In April of 2009, just 22% of Americans age 50 and over were using social networking tools such as Facebook. (Source: Pew Research Center's Internet and American Life Project) But by May of this year, 42% of Americans 50 and older were posting status updates or sending tweets. A near-majority — 47% — of people 50 to 64 are now using social networks.
More specifically, the Pew report found that 13% of Americans 65 and older now log in to a social network on a typical day, compared with 4% in 2009.
What does this translate to for marketers? An unprecedented opportunity to reach the 50+ target market in a captive location. While young adults are using the venue more intensely, the level of growth of adoption towards social media in the baby boomer plus age group is truly unparalleled.
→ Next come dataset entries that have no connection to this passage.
Computed values

According to N12, a neutral Pd vacancy (10-fold site) in Pd6Sn2P (space group P31m) (27-atom cell, μi = μi(pure element)) (remark: doubtful: it includes the strain energy of another functional's geometry) has an E_f of 1.8 eV.

According to HSE06, a neutral Te-on-In antisite in BaIn2Te4 (space group I422) (28-atom simulation cell) has an average outward displacement of the defect's nearest neighbors of 0.178 Å and a maximum displacement of a host atom from its unrelaxed position of 0.230 Å.

At the N12 level, Zr substituting for Sc in ScTiNi (space group Pnma) (1 in 8) shows a density of electronic states g(E) within roughly 0.4 eV on either side of the Fermi level of 0.953 states/eV per atom.

According to r2SCAN, Zr3NbAl12 (space group P4mm) has a unit cell dimension a of 3.972 Å and a c-axis lattice parameter of 17.08 Å.

At the r2SCAN level, a neutral vanadium vacancy (next to 4 Al and 10 V) in V3Al (space group Cmmm) (36-atom cell, Al-rich growth conditions) shows an E_f of 2.3 eV.

According to PBEsol+SOC, a neutral Pt self-interstitial in Pt5AlSn (space group P4/mmm) (28-atom simulation cell) has a density of electronic states g(E) within roughly 0.4 eV on either side of the Fermi level of 0.453 states/eV per atom.

At the PBEsol level, a (0001) thin film of AuCu2Sn4 (thickness t ≈ 9 Å (ordered-cell indices), Bi substitution at the outermost Sn sites) shows a work function Φ of 4.2 eV.

At the rVV10 level, an atomically thin sheet of ZrS2Br2 (space group P-1) (4 layers thick) shows a direction-averaged hole mass mh (harmonic mean) of 2.293 m0.

According to r2SCAN+rVV10, Hf replacing Ti in ZrTiMoCu (space group F-43m) (1/8 substitution) has a substitutional energy of 0.0 eV.

At the PBEsol level, CeCoSb2 (space group P4/nmm) shows a volume of 22 Å^3/atom.

According to HSE06, a (001)-oriented surface of Nb2Co7 (space group C2/m) (11.7 Å thin film) (remark: doubtful: the cells may be in different spin or electronic states, so their differences needn't come from the stated change) has a work function Φ of 4.6 eV.

At the HSE06 level, Fe3Ga2 (space group R-3m) (remark: doubtful: the cells may be in different spin or electronic states, so their differences needn't come from the stated change) shows a net magnetic moment μ of 1.6 μB per atom.

At the PBEsol level, a neutral Co vacancy (next to 8 Co and 4 Ti) in TiCo6Al (space group P4/mmm) (32-atom simulation cell) shows a density of electronic states g(E) within roughly 0.4 eV on either side of the Fermi level of 1.290 states/eV per atom, a spin polarization near EF of -58.47 %, a net spin magnetization integrated over the cell of 23.96 μ_B and a maximum local spin moment of 1.444 μ_B.

At the HISS level, a (010)-oriented surface of Pb5S3Te2 (space group R-3m) (8.7 Å thin film) shows a VBM depth below vacuum of 5.1 eV.

At the r2SCAN level, a (11-20)-oriented surface of Cu4Al3 (space group R3m) (6.8 Å thin film) shows an average nearest-neighbor distance ⟨dNN⟩ of 2.461 Å, a geometric slab thickness excluding atomic radii of 5.740 Å and a minimum interatomic distance of 2.376 Å.

According to DD-PBE0, a neutral Se-on-Te antisite in Rb2TeSe2 (space group Cc) (30-atom cell) has a calculated maximum bandgap in the neighbourhood of the Fermi energy of 1.600 eV and a calculated E_gap (HOMO-LUMO) of 1.600 eV.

La2CuAlS5 [Cmc2_1, #36] / r²SCAN shifted to the HSE06 gap / theoretical energy difference ΔE (absorption onset minus band gap): 0.30 eV / threshold energy for direct absorption of 10 per micrometer: 3.20 eV / α_direct at λ = 589 nm: 0.29 per μm / ideal solar conversion efficiency of a 0.5 micron thick PV cell without phonon-assisted absorption: 16.1 %
MgN2I2 [C2/m, #12] / r²SCAN with spin–orbit coupling / magnitude of the valence-band spin splitting: 0.00 meV / VB spin-splitting coefficient α: 0.00 eV Å / spin-splitting energy ΔE (CB): 0.00 meV / linear spin-splitting coefficient of the conduction band: 0.00 eV Å
NbAl12 [Im-3] / r²SCAN / CIE L*: 87 / CIELAB a*: 1 / b*: -1 / C* (CIELAB color): 1
Ag3Zn2Ga4 [P3m1] / r²SCAN / ρλ along the worst axis: 14.6 ×10⁻¹⁶ Ω m²
CaNi2Cu10 [Fmmm, #69] / r²SCAN / real part of the dielectric function at 633 nm: -10 / imaginary part of the dielectric function at 633 nm: 15
CsBa(CO3)2 [C2/c, #15] / r²SCAN / number of 2p electrons per oxygen atom in filled states: 4.8 / occupied O 2p band center relative to the Fermi level: -3.14 eV
Rb2SrTa2O7 [I4/mmm, #139] / r²SCAN / n-type DOS effective mass: 1.1 m0 / conduction band effective density of states Nc at room temperature: 3e+19 cm⁻³ / CB1–CB2 separation: 0.10 eV / mh*: 3.7 m0 / hole density-of-states effective mass: 8.5 m0 / effective valence band density of states (300 K): 6.2e+20 cm⁻³
Sr2MgCu4Ga3 [P-4m2, #115] / r²SCAN / electric field gradient (EFG) Vzz at strontium nuclei: 1.48 ×10²¹ V/m² / Sr quadrupolar asymmetry parameter ηQ: 0.16 / magnitude of CQ(Sr): 10.9 MHz / position of the highest-frequency peak in the strontium NQR spectrum: 1.81 MHz / electric field gradient (EFG) Vzz at magnesium nuclei: 0.65 ×10²¹ V/m² / Mg quadrupolar asymmetry parameter ηQ: 0.00
Sr3AsN [Pnma, #62] / r²SCAN+rVV10 / elastic tensor component C11: 85.4 GPa / elastic tensor component C12: 25.6 GPa / elastic tensor component C13: 36.8 GPa / elastic tensor component C22: 105 GPa / elastic tensor component C23: 34.2 GPa / elastic tensor component C33: 90.7 GPa
BaCuAuGe2 [I-4m2, #119] / r²SCAN / reflectivity for light of wavelength 450 nm: 47 % / reflectivity for light of wavelength 550 nm: 44 % / reflectivity for light of wavelength 633 nm: 44 % / reflectivity for light of wavelength 650 nm: 42 %
ZrB12H12 [C2/c, #15] / HSE / largest absolute integrated magnetization in any Zr atomic sphere: 0.72 μ_B
YCuAu4Ga2 [R-3m, #166] / r²SCAN / bulk elastic modulus: 110 GPa
Mg3RhPd2 [P4/mmm, #123] / r²SCAN / number of 4d electrons per rhodium atom in filled states: 8.9 / occupied Rh 4d band center relative to the Fermi level: -1.86 eV / number of 4d electrons per palladium atom in filled states: 9.7 / occupied Pd 4d band center relative to the Fermi level: -3.19 eV
La3Ni3Bi [P6_3/m, #176] / r²SCAN / electric field gradient (EFG) Vzz at lanthanum nuclei: 8.43 ×10²¹ V/m² / La quadrupolar asymmetry parameter ηQ: 0.98 / magnitude of CQ(La): 42.0 MHz / position of the highest-frequency peak in the lanthanum NQR spectrum: 8.06 MHz / electric field gradient (EFG) Vzz at nickel nuclei: -2.88 ×10²¹ V/m² / Ni quadrupolar asymmetry parameter ηQ: 0.47
RbLi2IBr2 [P2_1/m, #11] / r²SCAN+rVV10 / volume per atom: 31 Å³/atom
BaSiO3 [P212121] / r²SCAN / electron effective mass m*: 0.45 m0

Simulation summary

amorphous SiO2/HfO2 with an oxide layer of 75% Ti and 25% Ba was studied in r2SCAN (remark: a learned potential made the glass), where its threshold shift equals -0.493 V, its added thickness equals 2.57 Å and its energy per cation from its crystalline oxide equals -0.462 eV.

Within r2SCAN, an amorphous SiO₂/HfO₂ stack with an oxide layer whose cations are 50% tantalum and 50% thulium (remark: a learned potential made the glass) is found to have a threshold shift of -0.049 V, an added thickness of 2.92 Å and an energy per cation from its crystalline oxide of 0.094 eV.

a stack with Li oxide between amorphous SiO₂ and amorphous HfO₂ was studied in r2SCAN (remark: a learned potential made the glass), where its threshold shift equals -0.852 V, its added thickness equals 0.933 Å and its energy per cation from its crystalline oxide equals -0.666 eV.

an amorphous SiO₂/HfO₂ stack with an oxide layer whose cations are 50% barium and 50% europium was studied in r2SCAN (remark: a learned potential made the glass), where its threshold shift equals -0.929 V, its added thickness equals 2.97 Å and its energy per cation from its crystalline oxide equals -0.878 eV.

First-principles data

When a neutral Sn vacancy (V_Sn) in TiNbZnSn (space group #47) (32-atom cell) is calculated with PBEsol, the density of states within about 0.4 eV of the Fermi energy is 0.604 states/eV per atom.
When a neutral Ta antisite on the W site (Ta_W) (next to 3 Se and 3 Te) in TaW3Se5Te3 (space group #6) (24-atom cell) is calculated with BEEF-vdW, the density of states within about 0.4 eV of the Fermi energy is 0.387 states/eV per atom.
We ran rev-vdW-DF2 on a neutral Nb vacancy (site 2 of 2) in Ti2Nb3CN4 (space group P-6m2) (40-atom cell) and found that its density of states within about 0.4 eV of the Fermi energy is 0.451 states/eV per atom.
We ran HSE06 on a neutral N vacancy (V_N) in Zr6CN (space group #163) (32-atom cell) and found that its density of states within about 0.4 eV of the Fermi energy is 0.658 states/eV per atom.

Calculated properties

We ran HSE06 on a film, in (10-10) orientation, of Sn2Pd6Si (approximately 12 Å thick, indexed in the unit cell of the ordered structure) and found that its density of states within about 0.2 eV of the Fermi level is 0.239 states/eV per atom.
We ran PBEsol on a Mn-on-Sc substitution (site 2 of 2) in Sc4Ba3O9 (space group R-3m) (on 1 of 12 sublattice sites) and found that its substitution energy is 4.92 eV.
When the (100) surface of CoCrAs2 (space group Pmn21) (6.9 Å film) is calculated with PBEsol, the magnetic moment is 0.57 μB per atom.
We ran r²SCAN+SOC on HfTi5In6 (space group Immm) and found that its formation energy is -0.26 eV per atom.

Calculated properties

zinc blende AlAs (F4̄3m, cubic) by PBE -> average volume per atom 23.5 Å^3/atom [experiment: volume = 22.67 Å³/atom (diffraction)]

Calculated properties

Formula, Space group, Functional, Result
rhombohedral K2Ra2V3F12 (potassium radium vanadium fluoride), "R-3m, #166", r2SCAN+rVV10, calculated minimum vertical gap between the valence and conduction bands 2.29 eV
orthorhombic Cs3SbS4 (cesium tetrathioantimonate), "Pnma, #62", r2SCAN+rVV10, density 3.77 g cm⁻³; decomposition energy (negative if stable) -70 meV atom⁻¹; E_coh 3.31 eV atom⁻¹
rhombohedral Dy-Pt-Au-In compound Dy2PtAu3In2, "R3m, #160", PBE, shear modulus of elasticity 18 GPa; modulus of elasticity 51 GPa
orthorhombic SrPd5Sb3 (strontium palladium antimonide), "Cmcm, #63", r²SCAN, density 8.55 g cm⁻³; decomposition energy (negative if stable) 17 meV atom⁻¹; E_coh 3.97 eV atom⁻¹; total DOS at the Fermi energy 0.40 per eV per atom
tetragonal Sc2FeRh4SiB2, "P4/mbm, #127", r²SCAN, density 8.17 g cm⁻³; decomposition energy (negative if stable) -4 meV atom⁻¹; E_coh 6.04 eV atom⁻¹; total DOS at the Fermi energy 0.17 per eV per atom
CuCd2GaTe4, I-42m, r²SCAN, formation energy per atom -0.43 eV atom⁻¹
Ce3V2N7, I4/mmm, r²SCAN, net spin moment 0.00 μB per atom
LiFeAsO4, Pc, r2SCAN+U, formation energy per atom -1.75 eV atom⁻¹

UBr2F [R3m] by r2SCAN+rVV10 shifted to the HSE06 gap => theoretical blueshift of the absorption onset from the bandgap 0.29 eV, absorption threshold for vertical transitions at α = 10 μm⁻¹ 2.92 eV, coefficient of direct absorption for 589 nm light 0.00 per μm, limiting efficiency of a 0.5-micrometre-thick solar cell based on the direct absorption spectrum 10.0 %
calcium manganese titanium oxide (Ca8Mn5Ti3O24) [P4/mmm, No. 123] by r2SCAN+U shifted to the HSE06 gap => theoretical blueshift of the absorption onset from the bandgap 0.67 eV, absorption threshold for vertical transitions at α = 10 μm⁻¹ 2.96 eV, coefficient of direct absorption for 589 nm light 0.00 per μm, limiting efficiency of a 0.5-micrometre-thick solar cell based on the direct absorption spectrum 8.1 %
potassium lithium plutonium selenide (K2Li2PuSe4) [C2/m, No. 12] by r2SCAN+rVV10 shifted to the HSE06 gap => theoretical blueshift of the absorption onset from the bandgap 0.24 eV, absorption threshold for vertical transitions at α = 10 μm⁻¹ 2.14 eV, coefficient of direct absorption for 589 nm light 8.4 per μm, limiting efficiency of a 0.5-micrometre-thick solar cell based on the direct absorption spectrum 23.8 %
SnGe6Se8 [R-3, No. 148] by r2SCAN+rVV10 shifted to the HSE06 gap => theoretical blueshift of the absorption onset from the bandgap 0.15 eV, absorption threshold for vertical transitions at α = 10 μm⁻¹ 1.48 eV, coefficient of direct absorption for 589 nm light 21 per μm, limiting efficiency of a 0.5-micrometre-thick solar cell based on the direct absorption spectrum 25.0 %
Cs3TeF8 [I-42m, No. 121] by r2SCAN shifted to the HSE06 gap => theoretical blueshift of the absorption onset from the bandgap 0.09 eV, absorption threshold for vertical transitions at α = 10 μm⁻¹ 1.51 eV, coefficient of direct absorption for 589 nm light 0.00 per μm, limiting efficiency of a 0.5-micrometre-thick solar cell based on the direct absorption spectrum 6.5 %
lead lutetium sulfide (PbLu2S4) [Pnma, No. 62] by r2SCAN shifted to the HSE06 gap+SOC => theoretical blueshift of the absorption onset from the bandgap 0.42 eV, absorption threshold for vertical transitions at α = 10 μm⁻¹ 3.28 eV, coefficient of direct absorption for 589 nm light 0.00 per μm, limiting efficiency of a 0.5-micrometre-thick solar cell based on the direct absorption spectrum 4.7 %
sodium lead arsenide (NaPbAs) [P6_3mc, No. 186] by r2SCAN+rVV10 shifted to the HSE06 gap => theoretical blueshift of the absorption onset from the bandgap 0.63 eV, absorption threshold for vertical transitions at α = 10 μm⁻¹ 1.82 eV, coefficient of direct absorption for 589 nm light 26 per μm, limiting efficiency of a 0.5-micrometre-thick solar cell based on the direct absorption spectrum 2.3 %
BaIn2ThTe4 [P2/m] by r2SCAN shifted to the HSE06 gap+SOC => theoretical blueshift of the absorption onset from the bandgap 0.86 eV, absorption threshold for vertical transitions at α = 10 μm⁻¹ 1.93 eV, coefficient of direct absorption for 589 nm light 13 per μm, limiting efficiency of a 0.5-micrometre-thick solar cell based on the direct absorption spectrum 5.5 %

First-principles data

PET-MAD-S 1.6 (machine-learned potential) run on LaYSeP [R3m] finished: volume = 26 Å³ per atom
MACE-MPA-0 (machine-learned potential) run on LaSc2NO2 [P-3m1] finished: lowest q = 0 optical phonon frequency ν_opt (minus sign if imaginary) = 113.1 cm-1
r2SCAN+D4 run on SrMg2H6 [P-31m] finished: average high-frequency dielectric constant = 3.352, static refractive index n(0) averaged over directions = 1.831, extraordinary minus ordinary refractive index = -0.038
r2SCAN run on RbAu2PSe4 [I222], at 1.5 GPa (remark: without LO-TO splitting) finished: highest-frequency Γ mode without LO–TO splitting = 424 cm-1
LDA run on In4S4TeSe [Imm2] finished: calculated band gap = 1.5 eV
LDA (VWN) run on AlB2-type WB2 [P6/mmm] finished: density of states within about 0.4 eV of the Fermi energy = 0.437 states/eV per atom
PBEsol run on BaGaGe [P-6m2] finished: formation energy = -0.6 eV per atom
PET-OMat-S (machine-learned potential) run on Cs2K2BeBi2 [R3m] finished: Hill shear modulus = 5.54 GPa, Young's modulus (Voigt–Reuss–Hill average) = 13.69 GPa, ω_max(Γ) of the simulation cell = 622.8 cm-1, mixing enthalpy with respect to R-3m Cs4BeBi2 and R-3m K4BeBi2 = 14.5 meV/atom, isotropic Poisson ratio (VRH) = 0.235, longitudinal sound velocity vl (polycrystalline) = 2.083 km s⁻¹
r2SCAN run on CdB2O4 [Cccm], +0.8% uniaxial strain along [100] (remark: without LO-TO splitting) finished: highest-frequency Γ mode without LO–TO splitting = 1219 cm-1
WC run on BeZnS2 [P3m1], -2% uniaxial strain along [1-100] finished: volume = 17 Å³ per atom
DD-RSH-CAM+SOC run on Mg2CdZnSe4 [P-4m2] finished: calculated band gap = 3.1 eV
r2SCAN run on Ba5SrSSe3Te2 [Cm] finished: static dielectric constant = 13
r2SCAN+D3(BJ) run on Al5P3Sb2 [R3m], -1.5% biaxial strain in the (10-10) plane finished: volume = 23 Å³ per atom
PBEsol run on Pb3S2Se [P4/mmm] (remark: doubtful: the gap is so narrow that the bands may be crossed or inverted) finished: calculated lowest direct bandgap = 0.081 eV
r2SCAN+D3(BJ)-ATM run on zinc-blende AlP [F-43m] (remark: without LO-TO splitting) finished: highest-frequency Γ mode without LO–TO splitting = 444 cm-1; vs experiment: zone-centre TO phonon 439.4 cm⁻¹ (zincblende, single crystal)
SevenNet-l3i5 (machine-learned potential) run on Ba2SnO4 [Pbam], on the lattice of Ba2PtO4 (remark: without LO-TO splitting) finished: highest-frequency Γ mode without LO–TO splitting = 557 cm-1
HSE06 run on RuIr3 [Cmmm] finished: volume = 14 Å³ per atom
r2SCAN+rVV10 run on Pb4SeTe3 [P4/mmm], -1.5% biaxial strain in the (110) plane finished: strain energy Es = 6.814 meV/atom, avg. in-plane stress (+ = tension) = -2.251 GPa
HSE06 run on zincite (ZnO), -3% biaxial strain in the (10-10) plane finished: c lattice constant = 5.065 angstrom, mass per unit volume = 5.824 g cm⁻³, average distance from each atom to its closest neighbor = 1.962 angstrom, d_min(Zn–first shell) = 1.962 angstrom, longest Zn–X distance (X = first-shell neighbor) = 1.972 angstrom, out-of-plane strain normal to (10-10) = 3.257 %; vs experiment: unstrained ZnO (P63mc): density 5.61 g/cm³ (theoretical density); unstrained ZnO (wurtzite, P63mc): a = 3.25, c = 5.213 Å (298 K)
HSE06 run on L12 Au3Li, on the lattice of Au3Cu finished: calculated band gap = 0.0 eV
MACE-MPA-0+D3(BJ) (machine-learned potential) run on In3Ga4P6As [R3m], +1.5% biaxial strain in the (0001) plane finished: volume = 24 Å³ per atom
r2SCAN run on PbBiO2F [P21/m], -1.5% uniaxial strain along [001] finished: static dielectric constant = 27
revTPSS run on InScN2 [I-42d], on the lattice of InGaN2 finished: calculated lowest direct bandgap = 2.607 eV
r2SCAN run on Y2RuNi3 [R-3m] finished: mass per unit volume = 8.032 g cm⁻³, average distance from each atom to its closest neighbor = 2.679 angstrom, unit-cell edge length a = 5.042 angstrom, c lattice constant = 12.81 angstrom, Ru-site bond length averaged over the 6 nearest neighbours = 2.585 angstrom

r²SCAN gives beta-Gd$_2$B$_4$O$_9$ a theoretical band gap of 4.43 eV.
r²SCAN gives MgLaSrSbO$_6$ (P2$_1$) a theoretical band gap of 4.44 eV.
HSE gives HfTiO4 (C2) a theoretical band gap of 3.80 eV. Experiment gives HfTiO4 (orthorhombic, Pbcn) an optical gap of 3.42 eV (nanostructure, nanocrystalline sputtered film, allowed indirect transition, optical transmission).
HSE gives MoBS$_3$ (P$\bar{3}$m1) a theoretical band gap of 1.65 eV.
HSE gives HfSb2O7 (C2/c) a theoretical band gap of 3.38 eV.
HSE predicts that the tantalum tungsten oxide Ta$_2$WO$_8$ (Pma2) has a theoretical band gap of 3.51 eV.
HSE gives GaAl3As4 (P63mc) a theoretical band gap of 1.83 eV. Measurements on Ga0.25Al0.75As (alloy, F-43m) find a band gap of 2.0 eV (300 K, indirect, Schottky barrier photoresponse).
r2SCAN+rVV10 gives LiAl7As6S2 (Pmc21) a theoretical band gap of 2.12 eV.
HSE predicts that α-zinc silicate has a theoretical band gap of 4.87 eV. In experiments on Zn2SiO4 (R-3), the band gap is 5.4 eV (willemite).
HSE gives CaSnO3 (R-3) a theoretical band gap of 4.79 eV. As measured, CaSnO3 (R-3) has a band gap of 4.4 eV (powder, optical absorption).
r2SCAN+rVV10 predicts that cadmium sulfide (C2/m) has a theoretical band gap of 1.68 eV. In the lab, CdS (P63mc) shows a band gap of 2.58 eV (at 1.3 K).
HSE gives AgMgAlS3 (C2221) a theoretical band gap of 2.83 eV.
HSEsol predicts that spinel ZnGa2O4 (Fd-3m) has a theoretical band gap of 4.50 eV.
HSE gives Al15Ti8NbO40 (Pm) (no spin) a theoretical band gap of 1.38 eV.
GGA-PBEsol predicts that Nb$_{40}$Rb$_2$Sb$_{11}$Te$_4$I$_2$ (Imm2) has a theoretical band gap of 0.00 eV.
r²SCAN predicts that the thallium osmium oxide Tl$_2$OsO$_5$ (P2$_1$/c) has a theoretical band gap of 0.94 eV.
HSE gives Rb$_5$NaAl$_3$O$_{12}$B$_3$ (P1) a theoretical band gap of 4.85 eV.
HSE predicts that CaY3ZnInSe8 (Pmn21) has a theoretical band gap of 2.73 eV.
r²SCAN gives the zirconium vanadium nitride ZrVN (P4/nmm) a theoretical band gap of 0.00 eV.
HSE predicts that In$_3$Zn$_2$HgLi$_3$S$_9$ (Cm) has a theoretical band gap of 2.65 eV.
HSE predicts that ordered Ge$_{0.75}$Si$_{0.25}$O$_2$ (P3$_1$21) has a theoretical band gap of 5.85 eV.
HSE gives Gd3ZrO5N (Cmc21) a theoretical band gap of 3.03 eV.
HSE predicts that ordered Mg$_{0.8}$Zn$_{0.2}$O (C2/c) has a theoretical band gap of 5.16 eV.
r2SCANh gives Ir1 K7 O24 Sm1 Ta7 (No. 1) (remark: 4f levels left out) a theoretical band gap of 1.99 eV.
HSE predicts that CaSiAs$_2$ (I$\bar{4}$2d) has a theoretical band gap of 1.55 eV.
r²SCAN predicts that the hafnium niobium antimonide HfNbSb (I4/mmm) has a theoretical band gap of 0.00 eV.
r2SCAN+rVV10 predicts that PtZn3 (I4/mmm) has a theoretical band gap of 0.00 eV.
HSE predicts that the actinium copper indium oxide AcCu$_8$In$_7$O$_{16}$ (Cmcm) has a theoretical band gap of 1.83 eV.
HSE predicts that indium selenide chloride (P2$_1$/c) has a theoretical band gap of 2.90 eV.
HSE06+D3 predicts that B$_3$AsP$_2$ (Cc) has a theoretical band gap of 1.85 eV.
r2SCAN+rVV10 gives Sn (Cmmm) a theoretical band gap of 0.00 eV. Experiment gives Sn (α, Fd-3m) a band gap of 0.0 eV (300 K).
HSE gives antimony pentoxide (Pnma) a theoretical band gap of 2.34 eV. When Sb2O5 (phase not stated) is measured, the band gap is 3.0 eV (anodic passive film on the metal).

While it is true this group still relies heavily on email for contacting family, friends and colleagues, social media is fast becoming part of their daily communication network- probably as a result of it's speed and convenience, not to mention its obviously widespread use.
There is no irony that Facebook was started as a way for college kids to network, but that it may end up being the venue that closes the gap between generations, as the dicey question of whether to "friend" Mom and Dad becomes an increasingly universal dilemma, even for middle-aged people. When you think of it, how many other places are there in the world - either on or offline- where kids, teens, mid-generation members, grandparents, neighbors, teachers, friends and colleagues can regularly intersect and communicate?
NOTE: Pew's findings come from a nationwide survey of 2,252 American adults who were interviewed on land phone lines and cellphones. The margin of error for the total sample is plus or minus 2.4 percentage points.